Tables are not stored on discs, but in file spaces which can span multiple data files. Note this... so you can have one file space that has 12 data files on 13discs and a table would be DISTRIBUTED OVER ALL 13 TABLES. No need to play stupid silly games to distribute the load, it is already possible just by reading the documentation.
Even then, I seriously doubt 13 discs are fast. Really. I run a smaller database privately (merely 800gb) that has 6 discs for the data alone, and my current work assignment is into three digits of discs (that is 100+). Please, do not name 13 discs a large database.
Anyhow, SHOULD the need arive to distribute data, not a UNION but partitioned tables (atgain a standard sql server, albeit enterprise edition feature) is the way to go.
Please mind, that the database is about 300-400 GB and growing by 1.5-2 GB a day.
Get a decent server.
I was wondering is this approach really the best approach out there?
Oh, hardware. Get one of the SuperMicro boxes for databases 2 to 4 rack units high, SAS backplane, 24 to 72 slots for discs. Yes, one one computer.
Scrap that monthly blabla table crap that someone came up with who obviously shoul not work with databases. All in one table. Use filespaces and multiple data files to handle load distribution for all tables into the various discs. Unless...
...you actually realize that running discs like that is gross neglect. A RAID 5 or RAID 6 or RAID 10 is in order, otherwise your server is possibly down when a disc fails which will happen and resotring a 600gb database takes time. I run RAID 10 for my data discs, but then privately have tables with about a billion rows (and in work we add about that a day). Given the SMALL size of the database, a couple of SSD would also help.... their IOPS budget would mean you could go to possibly 2-3 discs and get a lot more speed out. If that is not possible, my bet is that those discs are slow 3.5" discs with 7200 RPM... an upgade to enterprise level discs would help. I personaly use 300gb Velociraptors for databases, but there are 15k SAS discs to be taken ;)
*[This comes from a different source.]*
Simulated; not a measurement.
{"formula": "Mg4Sb2O9", "space_group": "P-3c1", "property": "point defect", "of": {"defect": "Si on Sb's site"}, "method": {"name": "r²SCAN supercell at one k-point, searched from several starting structures in PBEsol, corrected for its size, and set against HSE06's band edges", "program": "VASP 6.6.1, with our DFT code for the band edges and the permittivity, and pydefect 0.10.1 for the correction", "known_error": "Twenty-four acceptors' levels were 0.26 eV from measured ones on average, and mostly too deep, and localised holes were up to 0.8 eV too deep; formation energies were 0.5 eV off for Schottky and Frenkel pairs, nearly all in halides, and a like calculation of neutral oxygen vacancies was 0.8 eV off."}, "notes": ["Charges from +3 to −1 were calculated, in a supercell of 120 atoms whose images lie 10.3 Å apart. There, at one mean-value k-point, away from Γ, VASP relaxed 18 defect structures with PBEsol, and then, with r²SCAN, the best at each charge that the defect held. A relaxation stops, often at its first step in the second functional, once it is predicted to gain under 4 meV more in the first or 8 meV in the second, and that gain is counted. One that runs out of steps may have up to 50 meV left. The size correction (after Kumagai and Oba) uses a static permittivity of 8.3 to 11.1 by axis.", "O₂ is taken as no richer than at 1000 K and 1 bar, and all else is at 0 K.", "Each charge's spin was chosen at a k-point that splits degenerate levels, and in PBEsol unless another came close there, so a higher one may be the true one. Only the nearest neighbours are listed, so longer bonds may be left out. HSE06 often makes so wide a gap too narrow, by a few tenths of an eV or, in the widest, by over 2 eV, so levels may lie further from one edge or both than is given, and one just inside the true gap may be missed. The edges' error also passes into the formation energies of charged states, and of those with a shallow or localised carrier.", "The remaining notes are on the crystal's structure and ground state.", "The gap in r²SCAN is typically 20 to 30% too narrow, by our tests."], "caution": "Some of these results are doubtful; see the notes after them.", "structure": {"cell": {"a": 5.169, "c": 13.962}, "sites": [["Mg", "4d", "1/3", "2/3", 0.0175], ["Mg", "4d", "1/3", "2/3", 0.3131], ["Sb", "4c", 0, 0, 0.1441], ["O", "6f", 0.2864, 0, 0.25], ["O", "12g", 0.0288, 0.3525, 0.9144]], "relaxed_in": "r²SCAN", "starting_structure": "a calculated one from the Alexandria database"}, "values": {"host_band_gap_eV": 4.82, "stable_charges": [1, 0, -1], "further_charges_may_be_stable": true, "transition_levels": [{"charges": "+1/0", "above_valence_band_eV": null, "below_conduction_band_eV": null}, {"charges": "0/-1", "above_valence_band_eV": 2.19, "below_conduction_band_eV": 2.63, "kind": "hole localised at the defect"}], "formation_energy_with_fermi_level_at_valence_band_top_eV": {"+1": null, "0": 2.86, "-1": 5.05}, "formation_energy_with_fermi_level_in_mid_gap_eV": 2.63, "growth_for_these_energies": {"favours_the_defect": "most", "chemical_potentials_from_elements_at_0_K_eV": {"Si": -7.33, "Sb": -3.04}, "in_equilibrium_with": ["O₂ gas at 1000 K and 1 bar", "solid Mg₂SiO₄ from the Materials Project"]}, "unpaired_electrons": {"+1": 2, "0": 1, "-1": 0}, "capture_of_a_carrier": {"charge_before": 0, "captures": "electron", "zero_phonon_line_eV": 2.63, "relaxation_energy_eV": 1.31, "mean_phonon_energy_meV": 64, "huang_rhys_factor": 20.5, "classical_barrier_to_nonradiative_capture_eV": 0.34, "emission_peak_if_radiative_eV": 1.32, "emission_width_at_300_K_eV": 0.74}}, "ground_state": {"method": "r²SCAN", "program": "our DFT code", "energy_above_hull_meV_per_atom": 0, "magnetic_order": "none"}, "notes_on_the_results": {"notes": ["Aligned by the mean electrostatic potential, HSE06's valence-band top lies 0.87 eV below r²SCAN's, and its conduction-band bottom 0.27 eV above r²SCAN's, whose gap is 3.68 eV with the supercell's settings. These values leave out spin–orbit coupling, which hardly changes the ground state's gap. Unless it is said below, a deep level stays put while those edges move, so its depth changes by that edge's shift.", "At the level (0/−1) the hole is localised on a single O (one with 3 Mg and 1 Si neighbours). Its energy is taken from the orbital that it empties, in the distorted cell with that orbital filled, since r²SCAN would spread it out, and moves with the valence-band top from r²SCAN to HSE06.", "At a charge of −1, it has 6 O at 1.73 to 2.05 Å, where Sb had 6 O at 1.93 to 2.09 Å. At a charge of +1, with two unpaired electrons and 78% of the atoms' spin on three O, it has 6 O at 1.73 to 1.87 Å, where Sb had 6 O at 1.93 to 2.09 Å. At a charge of +2, with three unpaired electrons and 67% of the atoms' spin on three O, it has 6 O at 1.75 to 1.83 Å, where Sb had 6 O at 1.93 to 2.09 Å, and lies 0.3 Å off the site. At a charge of 0 the defect has the localised hole. 77% of its orbital is on one O, with 10% on another O nearby. The first O's bond to Si, of 1.73 Å, lengthens by 0.06 Å, and its 3 bonds to Mg, of 2.06 to 2.21 Å, lengthen by between 0.11 and 0.37 Å. The O moves 0.19 Å relative to those neighbours. Another bond of 2.04 Å, between one O and one Si, shortens by 0.20 Å.", "At a charge of 0 the defect can capture an electron from the conduction-band bottom, which frees 2.63 eV. The atoms then move, by 2.2 amu^½ Å in mass-weighted distance, and give 1.31 eV to phonons, so the emission peaks at 1.32 eV. Of that relaxation, 0.32 eV is the correction for the cell's size, mostly for the ions' polarisation beyond it. The motion and its forces are only those within the cell. By the forces that set off that motion, the phonons' mean energy is 64 meV, and so the Huang–Rhys factor is 21. That makes the band 0.68 eV wide at half its height in the cold, and 0.74 eV at 300 K. The two states' parabolas cross 0.34 eV up, which is the classical barrier to capture without light. Any error in HSE06's gap passes into these energies. Stiff modes rule the phonons' mean energy, so the Huang–Rhys factor is a lower bound. In our tests in GaN, this method's emission peaks were 0.15 to 0.9 eV too low.", "At a charge of +2 the last hole lies on the host, is repelled by the defect, and is bound by less than the valence-band top moves from r²SCAN to HSE06, so that charge isn't counted. At a charge of +1 the second hole comes out 1.63 eV less deep than the first, but from plain r²SCAN, which tends to spread such carriers. So that charge may well lie lower, and its energy and levels aren't settled. By this method a hole also traps itself in the perfect crystal, by 0.73 eV, so no more than the rest of its depth binds it to the defect. Whether a charge more positive than +1 is stable isn't known, since that turns on an energy that this method can't give.", "These numbers aren't settled, and are only for information. With the Fermi level at the valence-band top, the formation energy came out at 1.76 eV at a charge of +2 and 2.29 eV at +1. Counted from the valence-band top, the runs put the level (+2/+1) at 0.53 eV and the level (+1/0) at 0.56 eV."]}, "run_times": {"this_property": ["Our DFT code, HSE06 single point (30 atoms, 36 k-points): 46 s on 16 vCPUs (AMD EPYC).", "Our DFT code, r²SCAN single point with band energies (30 atoms, 72 k-points, bands at 4 k-points): 16 s on 4 vCPUs (AMD EPYC).", "Our DFT code, r²SCAN DFPT Γ-point phonons, permittivity and Born charges with their ground state (30 atoms, 36 k-points, further k-points of its own for the field's response): 64 s on 16 vCPUs (AMD EPYC).", "pydefect, finite-size charge corrections, 28 runs: 2 to 7 s each on 4 vCPUs, summing to 78 s.", "Its runs, timed or not, include those on the perfect crystal, and any on an element, but not those behind its hull of competing phases."]}}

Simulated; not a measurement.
{"formula": "MgFeVMo3O14", "space_group": "P2_1", "property": "altermagnetism and spin splitting", "method": {"name": "r²SCAN+U (U = 2.5 eV on Fe, 1 eV on V and 2.7 eV on Mo)", "program": "dft", "known_error": "Its classing of a given order agreed with a second analysis for all 137 antiferromagnets in our tests, and r²SCAN overstated the largest splitting by 40% in the one metal that we set against photoemission (Yang et al., arXiv:2405.12575)."}, "notes": ["These values belong to the calculated collinear order, which may well not be the real one, and another order would have others.", "The remaining notes are on the crystal's structure and ground state.", "In our tests on oxides, the gap in r²SCAN with a U missed measured ones by 0.5 eV on average, and was about as often too wide as too narrow.", "r²SCAN+U can choose the wrong magnetic order, or give one to a crystal that really has none."], "caution": "Some of these results are doubtful; see the notes after them.", "structure": {"cell": {"a": 8.323, "b": 8.997, "c": 8.534, "beta": 112.7}, "sites": [["Mg", "2a", 0.25, 0.0021, 0.4305], ["Fe", "2a", 0.2361, 0.0052, 0.0573], ["V", "2a", 0.1171, 0.6456, 0.9025], ["Mo", "2a", 0.0461, 0.627, 0.365], ["Mo", "2a", 0.3853, 0.3629, 0.6004], ["Mo", "2a", 0.4478, 0.3864, 0.1384], ["O", "2a", 0.0565, 0.0961, 0.8541], ["O", "2a", 0.1023, 0.086, 0.5463], ["O", "2a", 0.0964, 0.0754, 0.1888], ["O", "2a", 0.1163, 0.8088, 0.4001], ["O", "2a", 0.1268, 0.8112, 0.0018], ["O", "2a", 0.1899, 0.667, 0.7548], ["O", "2a", 0.2355, 0.4971, 0.4439], ["O", "2a", 0.262, 0.5124, 0.0582], ["O", "2a", 0.3048, 0.3281, 0.7513], ["O", "2a", 0.3757, 0.2015, 0.1019], ["O", "2a", 0.3879, 0.1974, 0.4989], ["O", "2a", 0.3972, 0.9339, 0.2929], ["O", "2a", 0.4021, 0.9356, 0.951], ["O", "2a", 0.4537, 0.916, 0.6428]], "relaxed_in": "r²SCAN+U (U = 2.5 eV on Fe, 1 eV on V and 2.7 eV on Mo)", "starting_structure": "a calculated one from the Materials Project"}, "values": {"is_altermagnet": true, "largest_spin_moment_within_a_sphere_μB": 3.98, "wave_type": "d", "mean_splitting_in_the_top_1_eV_of_filled_states_eV": 0.009, "mean_splitting_in_the_bottom_1_eV_of_empty_states_eV": 0.004, "largest_splitting_in_those_filled_states_eV": 0.06, "is_clearly_below_other_sorts_of_order": false, "best_other_order_less_best_altermagnet_meV_per_magnetic_atom": -0.2}, "ground_state": {"method": "r²SCAN+U", "program": "dft", "energy_above_hull_meV_per_atom": 16, "magnetic_order": "antiferromagnetic"}, "notes_on_the_results": {"notes": ["In the calculated order, spins are opposed in all of the Fe–Fe pairs at 5.80 Å and in all at 6.62 Å. The real crystal's pattern can be another.", "It is an altermagnet, of d-wave type. No translation or inversion takes one spin's atoms to the other's, but a twofold screw rotation does. So the two spins' bands are split, with a sign that changes across two surfaces through Γ. Of the orders that were searched, the best that isn't an altermagnet lies within 0.5 meV per Fe of it, which is too close to rank. That compares the best order of each sort on the structure and k-points of the search's rougher runs, and so leaves out what each gains by relaxing. The two oppose about the same shares of the near pairs of spins, so a list of orders by those shares may show them as one. An order that alternates from cell to cell is no altermagnet. For each of the 7 distinct ways to double the cell, the one that is most like this order was also run, with no atom moved from this order's own relaxed structure. The lowest of those, which alternates across the (001) planes, lies within 0.5 meV per Fe of it, which is too close to rank. The energy that is given for the best other order counts the lowest of the doubled cells too.", "The splittings leave out spin–orbit coupling, and are between each band and the same band of the other spin at its k-point. A mean splitting is over a mesh of 251 k-points that is skewed to keep off the planes where symmetry allows no splitting. The largest splitting found in the top 1 eV of the filled states is 0.060 eV, between −0.99 and −0.93 eV from the valence top, at a point near k = (0.17, 0.33, −0.17). Bands are paired in order of energy, which understates a splitting where they cross. Here k is in the reciprocal axes of the conventional cell."]}, "run_times": {"this_property": ["r²SCAN+U single point with band energies (40 atoms, 72 k-points, bands at 125 k-points, spin-polarised): 3.9 min on 16 vCPUs (AMD EPYC).", "r²SCAN+U single point, 8 runs (spin-polarised): from 57 s to 2.3 min (both of those: 80 atoms, 24 k-points) on 16 vCPUs (AMD EPYC), summing to 14 min.", "Together these used 4.8 vCPU-hours."]}}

Anyho, this sounds really badly set up. So bad I would either be happy my trainee came up with something that smart (as it woul definitely be over the head of a trainee), or my developer would stop working for me the moment I Find that out (based on gross incompetence, feel free to challenge in court)
Reorganize it. Also be carefull with any batch processing - those NEED to be time staggered so they do not overlap wioth backups. There is only so much IO a mere simple low speed disc can deliver.